Jellis Craig director Alastair Craig, who sold 35 Broadway in Camberwell for $3.425 million on Saturday, said interest rate cuts always helped. ''But buyers are cautious, buyers are not rushing to knock my door down,'' he said. ''A lot of people feel the market has levelled and that's what I'm seeing.''
Despite those bumper results, the REIV data shows it was tough going at the top.
The clearance rate in the $1 million to $2 million price range was 38 per cent; and 54 per cent in the $2 million-plus bracket.
The market was stronger in the middle ground between $400,000 and $1 million where the REIV recorded rates in the high 60s.
Adrian Jones from Noel Jones Real Estate said ''average middle-of-the-road'' properties sold better than $1 million-plus houses, which were selling a few days later after negotiations.

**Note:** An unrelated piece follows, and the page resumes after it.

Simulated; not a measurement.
{"formula": "Ag4Au7Ga", "space_group": "P-1", "property": "relaxed structure and formation energy", "method": {"name": "r²SCAN", "program": "dft", "known_error": "On alloys and other crystals with few anions or none in our tests, it missed measured formation enthalpies by 0.05 eV per atom and volumes by 1.5% on average. Its competing phases and elements may have used any of our builds. Put on one zero, their energies agreed within 0.13 meV per atom in nine of ten, but about one magnetic run in fifty ended in another state."}, "notes": ["A learned potential took the relaxation's first steps, and DFT finished it. No distortion of lower symmetry was looked for, except any that an order of spins or orbitals brings, so the crystal may be unstable against one.", "The values with spin–orbit coupling rest on a further run, with no atom moved. All the others leave it out.", "The hull is built from a list of measured and predicted phases of these elements, in the same method. Most of those were relaxed by a learned potential and then loosely by DFT, which in a few left the potential's cell as it was.", "In our tests the cohesive energies of 22 transition metals missed by 0.4 eV per atom on average, and a compound carries its elements' errors in proportion.", "The states at the Fermi level are averaged over about 0.1 eV.", "A label such as Ag1 counts that element's sites, in the structure's order.", "The formation energy is relative to fcc Ag, fcc Au and α-Ga.", "Our list of phases has no other structure of this formula, so none was compared."], "structure": {"cell": {"a": 4.862, "b": 5.097, "c": 9.257, "alpha": 77.38, "beta": 86.98, "gamma": 82.38}, "sites": [["Ag", "2i", 0.1449, 0.0629, 0.6927], ["Ag", "2i", 0.402, 0.6903, 0.2283], ["Au", "1a", 0, 0, 0], ["Au", "2i", 0.2269, 0.6131, 0.5384], ["Au", "2i", 0.3099, 0.1626, 0.3841], ["Au", "2i", 0.4717, 0.2342, 0.0844], ["Ga", "1c", 0, 0.5, 0]], "relaxed_in": "r²SCAN", "before_relaxation": {"source": "a calculated one from the Alexandria database", "space_group": "P-1", "cell": {"a": 4.983, "b": 5.18, "c": 9.148, "alpha": 79.06, "beta": 89, "gamma": 81.35}, "sites": [["Ag", "2i", 0.1467, 0.0696, 0.6908], ["Ag", "2i", 0.397, 0.6904, 0.2299], ["Au", "1a", 0, 0, 0], ["Au", "2i", 0.2272, 0.6136, 0.5398], ["Au", "2i", 0.309, 0.1614, 0.3829], ["Au", "2i", 0.4737, 0.2329, 0.0819], ["Ga", "1c", 0, 0.5, 0]]}}, "values": {"formation_energy_eV_per_atom": -0.024, "energy_above_hull_meV_per_atom": 73, "cohesive_energy_eV_per_atom": 3.21, "band_gap_eV": 0.0, "states_at_fermi_level_per_eV_per_atom": 0.24, "unenhanced_sommerfeld_coefficient_mJ_per_K2_per_mol_of_atoms": 0.58, "density_g_per_cm3": 14.07, "volume_Å3_per_atom": 18.48, "magnetic_order": "none", "formation_energy_with_spin_orbit_eV_per_atom": -0.025, "band_gap_with_spin_orbit_eV": 0.0, "states_at_fermi_level_with_spin_orbit_per_eV_per_atom": 0.25, "dimensions_of_bonding": 3, "is_polar": false, "nearest_neighbours_Å": {"Au–Ga": 2.55, "Au–Au": 2.8, "Ag–Au": 2.81}, "neighbours": {"Ag1": "8 Au at 2.81 to 2.94 Å and 2 Ag at 2.88 and 2.92 Å", "Ag2": "8 Au at 2.84 to 3.04 Å, 2 Ag at 2.88 and 2.92 Å and 1 Ga at 3.33 Å", "Au1": "2 Ga at 2.55 Å (180° apart), 4 Au (2 at 2.83 and 2 at 2.94 Å) and 4 Ag (2 at 2.85 and 2 at 2.99 Å)", "Au2 and Au3": "6 Au at 2.80 to 2.97 Å and 5 Ag at 2.81 to 3.04 Å", "Au4": "2 Ga at 2.57 and 3.05 Å, 5 Au at 2.80 to 3.10 Å and 4 Ag (1 at 2.86, 2 at 2.88 and 1 at 2.90 Å)", "Ga": "6 Au (2 at 2.55, 2 at 2.57 and 2 at 3.05 Å) and 2 Ag at 3.33 Å"}, "lowest_mixture_of_other_formulas": [{"formula": "Ag2Au3", "space_group": "P4/m", "share_of_atoms": 0.625, "formation_energy_eV_per_atom": -0.071, "structure_is_from": "OQMD"}, {"formula": "Au3Ga2", "space_group": "Pnma", "share_of_atoms": 0.208, "formation_energy_eV_per_atom": -0.187, "structure_is_from": "Alexandria"}, {"formula": "AgAu", "space_group": "P4/mmm", "share_of_atoms": 0.167, "formation_energy_eV_per_atom": -0.079, "structure_is_by_analogy": true}], "energy_above_that_mixture_meV_per_atom": 73}, "notes_on_the_results": {"notes": ["No lower state came from starting with parallel spins."]}, "run_times": {"relaxation_and_ground_state": ["The learned potential PET-MAD, first guess at the structure, which DFT may not use (12 atoms): 14 s on 4 vCPUs (AMD EPYC).", "r²SCAN single point (12 atoms, 48 k-points, spin-polarised): 40 s on 4 vCPUs (Intel Xeon).", "r²SCAN single point, 4 runs (12 atoms): from 5 s (144 k-points, light settings) to 40 s (400 k-points) on 16 vCPUs, summing to 83 s.", "r²SCAN relaxation, 2 runs (12 atoms, 6 steps): 27 s (180 k-points) and 71 s (400 k-points) on 16 vCPUs (Intel Xeon).", "r²SCAN single point with band energies (12 atoms, 224 k-points, bands at 538 k-points): 49 s on 16 vCPUs (Intel Xeon).", "r²SCAN single point with density of states (12 atoms, 96 k-points, 768-point k-mesh for the density of states): 36 s on 16 vCPUs (Intel Xeon).", "r²SCAN+SOC single point with density of states (12 atoms, 96 k-points, 768-point k-mesh for the density of states): 58 s on 16 vCPUs (AMD EPYC).", "Together these used 90 vCPU-minutes."]}}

''Buyers want to see the whites of your eyes and where the vendors are really at,'' Mr Jones said. ''The half-a-percentage-point rate cut was necessary but it will take a while to flow through.''
But buyers have many reasons for keeping their hands in their pockets. At the auction of 11 Stanley Street in Richmond, Hocking Stuart auctioneer Peter Perrignon told the 50-strong crowd the newly renovated property did not have a certificate of occupancy signed by a building surveyor.
One potential buyer asked if it was true that the house had more than 10 building defects, which could cost up to $300,000 to fix.
After a heated exchange with Mr Perrignon, he stormed off. The auctioneer made a vendor bid of $1.9 million but no one put in a bid and it was passed in on a reserve of $2.25 million.
In Richmond, seven out of the 11 reported properties were sold over the weekend. Two bidders pushed hard on an unrenovated double-fronted Victorian at 278 Lennox Street and it was sold under the hammer for $1.6 million.
Biggin & Scott director Russell Cambridge said the Richmond market was still strong, although prices had come off since last year.